In a response filed earlier in the week, the state said magazines holding more than ten rounds are not weapons and are not required to operate any firearm. They therefore are not covered by the Second Amendment.

“In 1791, ‘virtually all firearms were single-shot’ and ‘guns capable of firing more than a single round could best be described as exotic,’” the state’s response read, citing a submitted declaration by Fordham University American history professor Saul Cornell.

Addressing the same issue in court Friday, Brian Marshall, an attorney representing the state, said Thomas even wrote in his Bruen decision the court can consider unprecedented societal concerns or dramatic technological changes.

“There are going to be weapons cited to you saying well, there was a 12-round magazine in this firearm in the 18th century,” Marshall said. “Whether it was dangerous then or dangerous now is different because of technology.”

He said an 18th century firearm holding 12 rounds was far less dangerous because it took several seconds to fire each round.

Kaempf told Immergut that with the Supreme Court ruling, the decision is out of her hands.

“Bruen says constitutional guarantees are not guaranteed if they are subject to courts,” Kaempf said. “The Second Amendment extends to all instruments that constitute bearable arms, even those not in existence at the time of the founding.”

The Oregon Firearms Federation also argued the permitting process violated the Second, Fifth and Fourteenth amendments. Citing the Supreme Court’s Bruen decision this summer, they argued the law “prevents law-abiding citizens with ordinary self-defense needs from exercising their right to keep and bear arms.”

The state countered, however, pointing to explicit language in the Bruen decision allowing for pre-purchase requirements like background checks or safety courses.

In that ruling, Justice Clarence Thomas wrote that nothing in their analysis suggests “shall issue” licensing regimes are unconstitutional, referring to states that have requirements to exercise their Second Amendment rights but that those requirements aren’t subjective or based on someone’s ability to prove a need to own or carry a firearm.

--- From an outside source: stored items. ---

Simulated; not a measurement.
{"formula": "TiO2", "space_group": "P4_2/mnm", "property": "the electronic and static permittivities, Born charges and optical vibrations at Γ", "method": {"name": "the dielectric response, starting from the crystal as relaxed in revPBE+D3", "program": "our DFT code", "run_in": "revPBE+D3", "as_run": ["Our DFT code calculated the response to a field and the vibrations at Γ by perturbation theory in revPBE+D3, for the relaxed crystal."], "by_quantity": ["birefringence: revPBE+D3, of the electrons alone, at long wavelengths; in size", "refractive index: revPBE+D3, of the electrons alone, at long wavelengths"], "in_general": "Perturbation theory gives the electronic permittivity and, except in most magnets, the Born charges. Where it can't take the ground state's functional, another stands in. Harmonic vibrations give the ions' part. Against measurements, r²SCAN's electronic permittivity was typically 5% off (HSE06's 2%), at worst 31% high or 66% low, and the top frequency 3%. Across 120 crystals, r²SCAN's static permittivity was typically 4% off below 20, and 21% above. Our DFT code gives the electrons' response and force constants. A repeat uses VASP. Our own scripts take slopes where runs give only forces or Berry phases, impose symmetry and sum rules, find the modes, and apply Gonze and Lee's formulas."}, "notes": ["Our DFT code calculated the response to a field and the vibrations at Γ by perturbation theory in revPBE+D3, for the relaxed crystal."], "caution": "Some of these results are doubtful; see the notes after them.", "values": {"electronic_permittivity": 7.79, "static_permittivity": null, "refractive_index": 2.792, "birefringence": 0.241, "lowest_optical_vibration_at_Γ_in_cm⁻¹": -14, "highest_vibration_at_Γ_without_the_longitudinal_shift_in_cm⁻¹": 799, "highest_vibration_at_Γ_with_the_longitudinal_shift_in_cm⁻¹": 799}, "structure": {"cell": {"a": 4.604, "c": 2.956}, "sites": [["Ti", "2a", 0, 0, 0], ["O", "4f", 0.3041, 0.3041, 0]], "relaxed_in": "revPBE+D3", "starting_structure": "a measured one from the Crystallography Open Database"}, "notes_on_the_results": {"notes": ["Electronic permittivity ε∞, with the ions held: 7.34 in the plane of a and b and 8.71 along c, with a mean of 7.79. Well below the gap and above the vibrations, the mean gives a refractive index of 2.792, and the birefringence is 0.241, with the higher index for a field along c.", "Born charges in e, as means over directions: Ti +6.76 (principal values +5.29, +7.35 and +7.65), O −3.38 (principal values −4.98, −3.83 and −1.34).", "The static permittivity is too unsure to count as a result. A polar vibration, at 14i cm⁻¹, is too near zero to tell whether the crystal would distort, since for such a vibration a real frequency under 59 cm⁻¹ can't be told from an imaginary one. From the electrons and the real vibrations alone, the static permittivity would be 710 in the plane of a and b and 8.71 along c, with a mean of 476.", "Optical vibrations at Γ, without the longitudinal shift, in cm⁻¹: 14i*, 54, 67* (×2), 128, 371* (×2), 377, 423, 443 (×2), 477* (×2), 587, 799. Those marked * are infrared-active. The lowest one's kinetic energy is 60% O and 40% Ti, and the highest one's 100% O. With the field that a long polar wave brings, the polar vibrations reach 774 cm⁻¹ at most, so the highest frequency is still the 799 of one that isn't polar."], "on_the_method": {"caveats": ["The static permittivity is too unsure to count as a result. A polar vibration, at 14i cm⁻¹, is too near zero to tell whether the crystal would distort, since for such a vibration a real frequency under 59 cm⁻¹ can't be told from an imaginary one."]}}, "run_times": {"this_calculation": ["Our DFT code, revPBE+D3 DFPT Γ-point phonons, permittivity and Born charges with their ground state (6 atoms, 216 k-points, 288-point k-mesh for the field's response in a reduced basis): 74 s on 4 vCPUs (Intel Xeon)."]}}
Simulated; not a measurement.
{"formula": "Pa2CCl2", "space_group": "R-3m", "property": "magnetic ground state among collinear orders", "method": {"name": "r²SCAN+rVV10", "program": "dft", "known_error": "On compounds of Ce, Yb and the actinides in our tests, it told rightly whether a magnet has a net moment or is an antiferromagnet in 29 of 41, and gave moments to 30 of 43 that have no magnetic order. Its competing phases and elements may have used any of our builds. Put on one zero, their energies agreed within 0.13 meV per atom in nine of ten, but about one magnetic run in fifty ended in another state."}, "notes": ["The values leave out spin–orbit coupling.", "Few compounds of Pa have been made, so a missing competing phase is likelier than usual.", "DFT can miss strong correlation in the 5f bands of protactinium, so the real states at the Fermi level may be quite different."], "values": {"magnetic_order": "none", "kind_of_order_is_decided_in_this_method": true, "net_moment_μB_per_formula_unit": 0.0}, "structure": {"cell": {"a": 3.61, "c": 28.467}, "sites": [["Pa", "6c", 0, 0, 0.381], ["C", "3a", 0, 0, 0], ["Cl", "6c", 0, 0, 0.2181]], "relaxed_in": "r²SCAN+rVV10", "starting_structure": "a calculated one from the Alexandria database"}, "ground_state": {"method": "r²SCAN+rVV10", "program": "dft", "energy_above_hull_meV_per_atom": 0}, "notes_on_the_results": {"notes": ["No lower state came from starting with parallel or opposed spins."]}}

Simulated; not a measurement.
{"formula": "VS2", "space_group": "P6_3/mmc", "property": "effective masses", "method": {"name": "r²SCAN+rVV10 without spin–orbit coupling or phonons, as the bare bands' conductivity masses, averaged over each edge's carriers at 300 K", "program": "The DFT code and BoltzTraP2 26.3.1", "known_error": "We have no test on magnets, whose masses depend strongly on the functional."}, "notes": ["A carrier's mass is the harmonic mean over directions.", "The distance to the next band is the least at one k-point, among the states within 0.1 eV of the edge.", "The moments are held in their order, which a real crystal may have lost at 300 K. Another order, even of nearly the same energy, can halve or double a heavy mass.", "Values are capped at 50 mₑ. A heavier mass is only rough, and the interpolation's noise can make it far too light.", "The remaining notes are on the crystal's structure and ground state.", "r²SCAN+rVV10 can choose the wrong magnetic order, or give one to a crystal that really has none."], "caution": "Some of these results are doubtful; see the notes after them.", "values": {"electron_mass_mₑ": 2.2, "electron_masses_by_direction_mₑ": {"in the ab plane": 1.5, "along c": "over 50"}, "electron_density_of_states_mass_mₑ": 8.2, "effective_density_of_conduction_states_at_300_K_per_cm3": 5.9e+20, "conduction_bottom_at": "L", "distance_to_the_next_conduction_band_of_its_spin_eV": 0.0, "hole_mass_mₑ": 1.1, "hole_masses_by_direction_mₑ": {"in the ab plane": 0.72, "along c": "over 50"}, "hole_density_of_states_mass_mₑ": 3.5, "effective_density_of_valence_states_at_300_K_per_cm3": 1.6e+20, "valence_top_at": "A", "distance_to_the_next_valence_band_of_its_spin_eV": 0.0}, "structure": {"cell": {"a": 3.247, "c": 12.808}, "sites": [["V", "2a", 0, 0, 0], ["S", "4f", "1/3", "2/3", 0.1113]], "relaxed_in": "r²SCAN+rVV10", "starting_structure": "a calculated one from the Alexandria database"}, "ground_state": {"method": "r²SCAN+rVV10", "program": "dft", "energy_above_hull_meV_per_atom": 56, "magnetic_order": "antiferromagnetic"}, "notes_on_the_results": {"notes": ["Electrons, whose edge lies at L: 1.47 mₑ in the ab plane and 440 along c, with a harmonic mean of 2.21. Their density-of-states mass, with all bands and valleys, is 8.20 mₑ. At the edge's own wavevector, the next band of its spin lies 0.03 eV higher. Among the states within 0.1 eV of the edge, that vertical distance falls to zero.", "Holes, whose edge lies at A: 0.72 mₑ in the ab plane and 1400 along c, with a harmonic mean of 1.07. Their density-of-states mass, with all bands and valleys, is 3.47 mₑ. Two bands of one spin meet at the edge, to within 5 meV.", "HSE06 puts the conduction bottom at A, so the electrons' masses may differ from these.", "The gap of these bands, 0.11 eV, is well under HSE06's, 0.58, but HSE06 can overstate the gaps of such compounds, so either may be the nearer.", "The real crystal may be a metal, without these band edges.", "The remaining notes are on the crystal's structure and ground state.", "Another structure of this formula, one from the Materials Project in space group P6_3/mmc too but with its atoms arranged differently, lies 42 meV per atom below the crystal.", "Calculated moments can open a gap as narrow as this crystal's in one that is really a metal, as r²SCAN's do in TaSe₂, though a real gap may also be wider."]}, "run_times": {"this_property": ["r²SCAN+rVV10 single point with band energies, 6 runs (6 atoms, 1,024 k-points, spin-polarised): from 8 s (bands at 243 k-points) to 16 s (bands at 1 k-point) on 16 vCPUs, summing to 74 s.", "BoltzTraP2, band interpolation and Boltzmann transport (6 atoms, 12 bands, 531 irreducible k-points): 24 s on 4 vCPUs (AMD EPYC).", "Together these used 21 vCPU-minutes."]}}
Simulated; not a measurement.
{"formula": "Zr3Ni7P4", "space_group": "C2/m", "property": "orbital make-up of the electronic states", "method": {"name": "r²SCAN, with Löwdin's projections of the states", "program": "our DFT code", "known_error": "In our tests on 61 crystals, our DFT code and VASP agreed within 0.05 eV on a centre and 1 point on a share nine times in ten, but another choice of orbitals often changes a share by 10 to 60% of itself, and typically moves a centre by 0.1 eV, or by 0.3 for an early metal's d and 0.7 for a metal's p."}, "notes": ["Our DFT code projects the states on free atoms' orbitals, made orthogonal by Löwdin's method, and our own script averages over energy, so counts and shares are approximate.", "A shell's centre is the mean energy of the middle 80% of its filled states, over all its element's atoms, and its marks are the means around their 10% and 90% points. Its count includes its share of the bonds, so a formally empty shell has one too.", "Energies are from the Fermi level, and states are counted down to −12 eV, or −17 for Zr 4d and P 3p. A shell may have gaps between its marks, so its centre is a mean and needn't be a level. Weight in a distant band can pull a mark far out, and the centre too.", "Densities of states are of both spins, and are converged to about 5%, except beside narrow peaks and in dips. Those at the Fermi level are averaged over about 0.1 eV, so beside a steep edge they take in its tail.", "The rest of the states lies in shells that aren't named, such as most elements' outer s, or in no orbital, as between the atoms. Most metals' empty p shells aren't projected on, so their neighbours' counts and shares take in part of that weight."], "values": {"filled_shells": {"Zr 4d": {"electrons_per_atom": 3.2, "centre_eV": -3.31, "lower_mark_eV": -8.2, "upper_mark_eV": -0.7}, "Ni 3d": {"electrons_per_atom": 8.8, "centre_eV": -2.43, "lower_mark_eV": -4.4, "upper_mark_eV": -1.0}, "P 3p": {"electrons_per_atom": 3.9, "centre_eV": -5.32, "lower_mark_eV": -7.2, "upper_mark_eV": -1.8}}, "states_at_the_fermi_level_per_eV_per_atom": 0.47, "mean_states_per_eV_per_atom_in_ranges_from_the_fermi_level": {"−1.5 to 0 eV": 0.75, "−0.3 to 0 eV": 0.52, "0 to 0.3 eV": 0.49, "0 to 1.5 eV": 0.42}, "shares_at_the_fermi_level_percent": {"Ni 3d": 54, "Zr 4d": 24, "P 3p": 10, "the rest": 11}, "states_at_the_fermi_level_per_eV_per_atom_of_its_element": {"Zr 4d": 0.53, "Ni 3d": 0.51, "P 3p": 0.17}}, "structure": {"cell": {"a": 14, "b": 3.668, "c": 8.574, "beta": 125.61}, "sites": [["Zr", "2a", 0, 0, 0], ["Zr", "4i", 0.3201, 0, 0.3232], ["Ni", "2c", 0, 0, 0.5], ["Ni", "4i", 0.1664, 0, 0.4258], ["Ni", "4i", 0.3116, 0, 0.9786], ["Ni", "4i", 0.49, 0, 0.7094], ["P", "4i", 0.1095, 0, 0.8253], ["P", "4i", 0.3401, 0, 0.7384]], "relaxed_in": "r²SCAN", "starting_structure": "a guess, made by putting other elements into another crystal's structure, and relaxing or resizing it with learned potentials"}, "ground_state": {"method": "r²SCAN", "program": "our DFT code", "energy_above_hull_meV_per_atom": 0, "magnetic_order": "none"}, "notes_on_the_results": {"notes": ["Within 1.5 eV of the Fermi level the density of states, per eV and atom and averaged over about 0.1 eV, is highest (1.33) at the lower end of that range. Within 1.5 eV of the Fermi level it is lowest (0.20) at +0.60 eV."]}, "run_times": {"this_property": ["Our DFT code, r²SCAN single point with density of states (14 atoms, 11×11×11 k-mesh, 19×19×19 k-mesh for the density of states): 3.4 min on 16 vCPUs (AMD EPYC)."]}}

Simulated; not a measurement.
{"formula": "SrAlO(BO3)", "space_group": "Pccn", "property": "band gap under pressure", "method": {"name": "r²SCAN, from cells of slightly less and more volume with the shape and atoms relaxed, at 0 K", "program": "dft", "known_error": "In our tests of r²SCAN on nine mostly stiff crystals without moments, the gap's dE/d ln V was on average 1.0 eV from the measured one and its dE/dP 7 meV per GPa, though a soft crystal's error per GPa can be many times that."}, "notes": ["The remaining notes are on the crystal's structure and ground state.", "The gap in r²SCAN is typically 20 to 30% too narrow, by our tests."], "caution": "The crystal's structure or ground state is in some doubt; see the notes after the results.", "values": {"gap_slope_with_pressure_meV_per_GPa": 59.9, "gap_slope_with_log_volume_eV": -4.24, "least_direct_gap_slope_with_log_volume_eV": -4.33, "hydrostatic_bulk_modulus_GPa": 70.8}, "structure": {"cell": {"a": 8.894, "b": 14.256, "c": 5.799}, "sites": [["Sr", "8e", 0.081, 0.1508, 0.2102], ["Al", "8e", 0.2091, 0.5712, 0.6282], ["B", "8e", 0.0977, 0.0873, 0.7136], ["O", "8e", 0.0262, 0.5384, 0.7188], ["O", "8e", 0.1164, 0.1801, 0.7629], ["O", "8e", 0.1965, 0.6244, 0.3571], ["O", "8e", 0.2093, 0.0429, 0.5856]], "relaxed_in": "r²SCAN", "starting_structure": "a calculated one from the Materials Project"}, "ground_state": {"method": "r²SCAN", "program": "dft", "energy_above_hull_meV_per_atom": 70, "band_gap_eV": 4.96, "magnetic_order": "none"}, "notes_on_the_results": {"notes": ["With 2% less and more volume (steps of 0.02 in ln V), and the shape and atoms relaxed, the pressure changes by +1.48 and −1.35 GPa, which is a bulk modulus of 70.8 GPa. Each 1% of volume changes a by 0.19%, b by 0.44% and c by 0.37%.", "The r²SCAN gap changes by +84 meV when squeezed and by −86 meV when stretched, so dE/d ln V is −4.24 eV and dE/dP is 59.9 meV per GPa.", "The least direct gap changes by +85 meV when squeezed and by −88 meV when stretched, so its dE/d ln V is −4.33 eV and its dE/dP is 61.2 meV per GPa.", "The remaining notes are on the crystal's structure and ground state.", "The crystal's relaxation moved far from the starting structure.", "Another structure of this formula, one from OQMD in space group Pccn too but with its atoms arranged differently, lies 69 meV per atom below the crystal."]}, "run_times": {"this_property": ["r²SCAN relaxation in a fixed cell, 6 runs (56 atoms, 60 k-points): from 50 s (4 steps) to 80 s (6 steps) on 16 vCPUs (AMD EPYC), summing to 6.5 min.", "r²SCAN single point with band energies, 3 runs (56 atoms, 12 k-points): from 22 s (bands at 36 k-points) to 37 s (bands at 37 k-points) on 16 vCPUs (AMD EPYC), summing to 89 s.", "Together these used 2.1 vCPU-hours."]}}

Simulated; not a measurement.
{"formula": "ScNi6Ga6", "space_group": "Immm", "property": "plasma frequency and Fermi velocity", "method": {"name": "r²SCAN", "program": "The DFT code and BoltzTraP2 26.3.1", "known_error": "In our tests on 28 metals, its plasma frequencies missed the measured ones by 13% in the median and were mostly too high, most of all in the magnets Fe and FeSn, at 1.7 and 2.6 times the measured."}, "notes": ["BoltzTraP2 interpolated the bands from 12189 irreducible k-points. The sums over the Fermi surface are at 300 K, without spin–orbit coupling. The plasma frequency is Drude's, unscreened. All electrons are taken to have one mean free path λ, which isn't calculated. Correlations that make electrons heavier are left out.", "These are the figures of the magnetic order that is given, and can change much with that order."], "caution": "The crystal's structure or ground state is in some doubt; see the notes after the results.", "values": {"plasma_frequency_eV": 3.63, "rms_fermi_velocity_1e5_m_per_s": 3.45, "resistivity_times_mean_free_path_1e-16_ohm_m2": 15.1, "lowest_plasma_frequency_eV": 2.58, "highest_plasma_frequency_eV": 4.98, "resistivity_times_mean_free_path_along_best_axis_1e-16_ohm_m2": 9.27, "resistivity_times_mean_free_path_along_worst_axis_1e-16_ohm_m2": 23.6, "spin_polarisation_of_current_percent": 5}, "structure": {"cell": {"a": 4.933, "b": 8.075, "c": 8.512}, "sites": [["Sc", "2a", 0, 0, 0], ["Ni", "4h", 0, 0.2611, 0.5], ["Ni", "8k", 0.25, 0.25, 0.25], ["Ga", "4g", 0, 0.3381, 0], ["Ga", "4i", 0, 0, 0.3418], ["Ga", "4j", 0.5, 0, 0.1794]], "relaxed_in": "r²SCAN", "starting_structure": "a calculated one from the Alexandria database"}, "ground_state": {"method": "r²SCAN", "program": "dft", "energy_above_hull_meV_per_atom": 6, "magnetic_order": "ferromagnetic", "kind_of_order_is_decided_in_this_method": false}, "notes_on_the_results": {"notes": ["The plasma frequency is 4.98 eV along b, 2.85 along a and 2.58 along c, with a root mean square of 3.63.", "The resistivity times λ is 9.27 × 10⁻¹⁶ Ω m² along b, 20.6 along a and 23.6 along c, with a harmonic mean of 15.1.", "The mean plasma frequency is 2.63 eV for the majority spin and 2.51 eV for the minority spin, which add in squares. In these sums the two spins have 0.37 and 0.19 states per eV and atom, with root-mean-square velocities of 3.06 and 4.10 × 10⁵ m/s. With one relaxation time, the current's spin polarisation is 5%, in favour of the majority spin.", "The remaining notes are on the crystal's structure and ground state.", "The magnetic order is undecided, since the lowest states are too close to rank with confidence. DFT often gives a metal weak moments that the real one lacks, so this one's may not be real."]}, "run_times": {"this_property": ["r²SCAN single point with band energies, 43 runs (13 atoms, 540 k-points, spin-polarised): from 26 s (bands at 89 k-points) to 90 s (bands at 530 k-points) on 16 vCPUs, summing to 44 min.", "BoltzTraP2, band interpolation and Boltzmann transport, 4 runs (13 atoms, 14 bands): from 5 s (89 irreducible k-points) to 15 s (1,408 irreducible k-points) on 4 vCPUs (AMD EPYC), summing to 32 s.", "BoltzTraP2, band interpolation and Boltzmann transport, 2 runs (13 atoms, 14 bands): 73 s (4,508 irreducible k-points) and 9.7 min (12,189 irreducible k-points) on 32 vCPUs.", "Together these used 18 vCPU-hours."]}}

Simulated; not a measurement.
{"formula": "MnCr3Se8", "space_group": "R-3m", "property": "Raman spectrum", "method": {"name": "harmonic modes at Γ, from force constants by displacements in r²SCAN+rVV10", "program": "The DFT code, with our own scripts for the modes and their symmetries", "known_error": "In our tests on 8 metals, half of 23 measured Raman lines were met within 2.1%, but three were 13 to 15% off."}, "notes": ["The lines' areas aren't calculated.", "Scattering by magnons is left out.", "The k-points can move a metal's low modes far: in our tests a denser mesh raised one by half in one metal, and made a large imaginary one real in another.", "Wavevectors q are in the reciprocal axes of the conventional cell.", "The remaining notes are on the crystal's structure and ground state.", "Without a U, r²SCAN+rVV10 can turn an insulating sulfide or selenide with moments into a metal, as r²SCAN did GaV₄S₈ in our tests, though most such metals had no gap in HSE06 either.", "r²SCAN+rVV10 can give a metal moments that are too large, or that the real one lacks, and can choose the wrong order."], "caution": "Some of these results are doubtful; see the notes after them.", "values": {"lines_allowed_by_symmetry": 7, "strongest_line_cm-1": null, "strongest_line_percent_of_area": null, "strongest_line_efficiency_1e-9_per_cm_per_sr": null, "total_efficiency_1e-9_per_cm_per_sr": null, "lines": [{"frequency_cm-1": 142, "symmetry": "Eg", "kinetic_energy_and_motion": "Se 100%"}, {"frequency_cm-1": 144, "symmetry": "Eg", "kinetic_energy_and_motion": "Se 100%"}, {"frequency_cm-1": 157, "symmetry": "A1g", "kinetic_energy_and_motion": "Se 100%"}, {"frequency_cm-1": 158, "symmetry": "Eg", "kinetic_energy_and_motion": "Se 100%"}, {"frequency_cm-1": 172, "symmetry": "A1g", "kinetic_energy_and_motion": "Se 100%"}, {"frequency_cm-1": 181, "symmetry": "Eg", "kinetic_energy_and_motion": "Se 100%"}, {"frequency_cm-1": 187, "symmetry": "A1g", "kinetic_energy_and_motion": "Se 100%"}], "optical_modes_by_where_symmetry_allows_them": {"Raman": "3A1g + 4Eg", "infrared": "5A2u + 7Eu", "neither Raman nor infrared": "2A1u + A2g"}}, "structure": {"cell": {"a": 6.996, "c": 17.805}, "sites": [["Mn", "3a", 0, 0, 0], ["Cr", "9e", 0.5, 0, 0], ["Se", "6c", 0, 0, 0.2517], ["Se", "18h", 0.1655, 0.8345, 0.0812]], "relaxed_in": "r²SCAN+rVV10", "starting_structure": "a calculated one from the Alexandria database"}, "ground_state": {"method": "r²SCAN+rVV10", "program": "dft", "energy_above_hull_meV_per_atom": 35, "magnetic_order": "ferromagnetic"}, "notes_on_the_results": {"notes": ["In r²SCAN+rVV10 the crystal has no gap, so any laser would be in resonance.", "Its harmonic spectrum, by frozen waves, has a mode of 53i cm⁻¹ at q = (0, 0, 3/2), so the crystal may distort at 0 K, and all of this is for the undistorted structure. r²SCAN can invent an imaginary mode in a magnetic metal: in our test it gave a stable ferromagnet (hcp Co) a large one, in two programs."]}, "run_times": {"this_property": ["r²SCAN+rVV10 finite-difference Γ-point phonons with their ground state (12 atoms, 7×7×7 k-mesh, spin-polarised): 16 min on 16 vCPUs (Intel Xeon)."]}}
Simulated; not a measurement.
{"formula": "ErPd2Ge", "space_group": "Pnma", "property": "electric field gradients and quadrupole couplings", "method": {"name": "r²SCAN", "program": "our DFT code", "known_error": "In our tests on 74 crystals, 83 quadrupole couplings of various elements lay typically 10% from the measured ones, and within 25% four times in five, though small ones can be far off."}, "notes": ["The gradients are for atoms at rest. Vzz is the tensor's principal value of largest size. A coupling is the size of eQVzz/h, for the isotope's tabulated quadrupole moment Q (Stone, IAEA, INDC(NDS)-0833, 2021).", "The gradient at Pd is what is left of large parts that cancel. In our repeats of gradients over 0.3 × 10²¹ V/m² that passed our other checks, our DFT code's and VASP's sizes differed by over a quarter at 3 of 36 sites of Pd and 12 of 55 of Pt.", "In our tests on five metals of lanthanides with 4f in the core, each relaxed in both codes, our DFT code's and VASP's gradients at atoms other than the lanthanide and Pt differed by up to a quarter, and small ones and their asymmetries by more.", "Any hyperfine field from the 4f moments of Er is left out.", "The remaining notes are on the crystal's structure and ground state.", "Er is calculated as trivalent, with its 4f electrons held in the core, so their moment and levels are left out. Its PAW file is pslibrary's, regenerated with an added f projector that was set by agreement with VASP."], "caution": "Some of these results are doubtful; see the notes after them.", "values": {"sites": {"Er": {"Vzz_1e21_V_per_m2": null}, "Pd": {"Vzz_1e21_V_per_m2": -5.39, "asymmetry": 0.49, "isotope": "105Pd", "quadrupole_coupling_size_MHz": 86.0, "highest_NQR_line_MHz": 24.7}, "Ge": {"Vzz_1e21_V_per_m2": 5.32, "asymmetry": 0.6, "Vzz_axis": "at 63° to its shortest bond (to Pd)", "isotope": "73Ge", "quadrupole_coupling_size_MHz": 25.2, "highest_NQR_line_MHz": 4.08}}}, "structure": {"cell": {"a": 7.29, "b": 7.063, "c": 5.545}, "sites": [["Er", "4c", 0.0285, 0.25, 0.1472], ["Pd", "8d", 0.1835, 0.051, 0.5855], ["Ge", "4c", 0.3804, 0.25, 0.8548]], "relaxed_in": "r²SCAN", "starting_structure": "a calculated one from the Materials Project"}, "ground_state": {"method": "r²SCAN", "program": "our DFT code", "energy_above_hull_meV_per_atom": 0, "magnetic_order_without_4f_moments": "none"}, "notes_on_the_results": {"notes": ["In 10²¹ V/m², Vzz comes out as −8.67 (asymmetry 0.67) at Er. That isn't given as a value, since the 4f electrons are frozen as a round shell, which leaves out their own gradient.", "By Löwdin's projections, Ge's p orbital along the axis of Vzz holds 0.99 electrons, and the two across it 1.07 each on average. These counts move charge from anions to cations, so they compare only between sites with like neighbours, and to about 0.03 electron. In our tests an imbalance of under 0.2 electron followed the gradient poorly.", "At Pd, a coarser mesh of k-points may change the gradient by up to a quarter, or by 0.04 × 10²¹ V/m² where it is small."]}, "run_times": {"this_property": ["Our DFT code, r²SCAN single point with electric field gradients, 2 runs (16 atoms): 13 s (300 k-points) and 35 s (672 k-points) on 16 vCPUs (AMD EPYC).", "Our DFT code, r²SCAN single point (16 atoms, 300 k-points): 23 s on 16 vCPUs (AMD EPYC).", "Together these used 19 vCPU-minutes."]}}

“Rather, it appears that these shall-issue regimes, which often require applicants to undergo a background check or pass a firearms safety course, are designed to ensure only that those bearing arms in the jurisdiction are, in fact, ‘law-abiding, responsible citizens,’” Thomas wrote.

Towards the end of the hearing, Marshall told the judge the state would be ready to issue permits on Dec. 8, prompting a skeptical audience to erupt in laughter.

Soon after the hearing ended, the Oregon State Police put out a statement reiterating that Measure 114 will become law on Dec. 8 and saying the application will be available for download on the state police website that day. The state’s background check system has experienced “unprecedented volumes of firearms transactions never seen before in the program’s 26-year history,” the statement said.

The number of background checks being processed has led to a longer than usual backlog and delayed firearms sales, a concern for stores and customers. OSP said people whose background checks aren’t completed by midnight on Dec. 7 will need a permit to complete their purchase.

To avoid being saddled with firearms they can’t transfer to purchasers, many dealers in the state have started releasing purchased firearms after the legally mandated three days regardless of whether or not the background check has been completed, a loophole provisions of Measure 114 are intended to close.

Immergut said she expected to rule on Monday or Tuesday as to whether to issue a temporary restraining order. Regardless of what she decides, a more involved hearing is still expected on the plaintiffs’ request for a preliminary injunction to block the law from being implemented until a final ruling on the law’s constitutionality.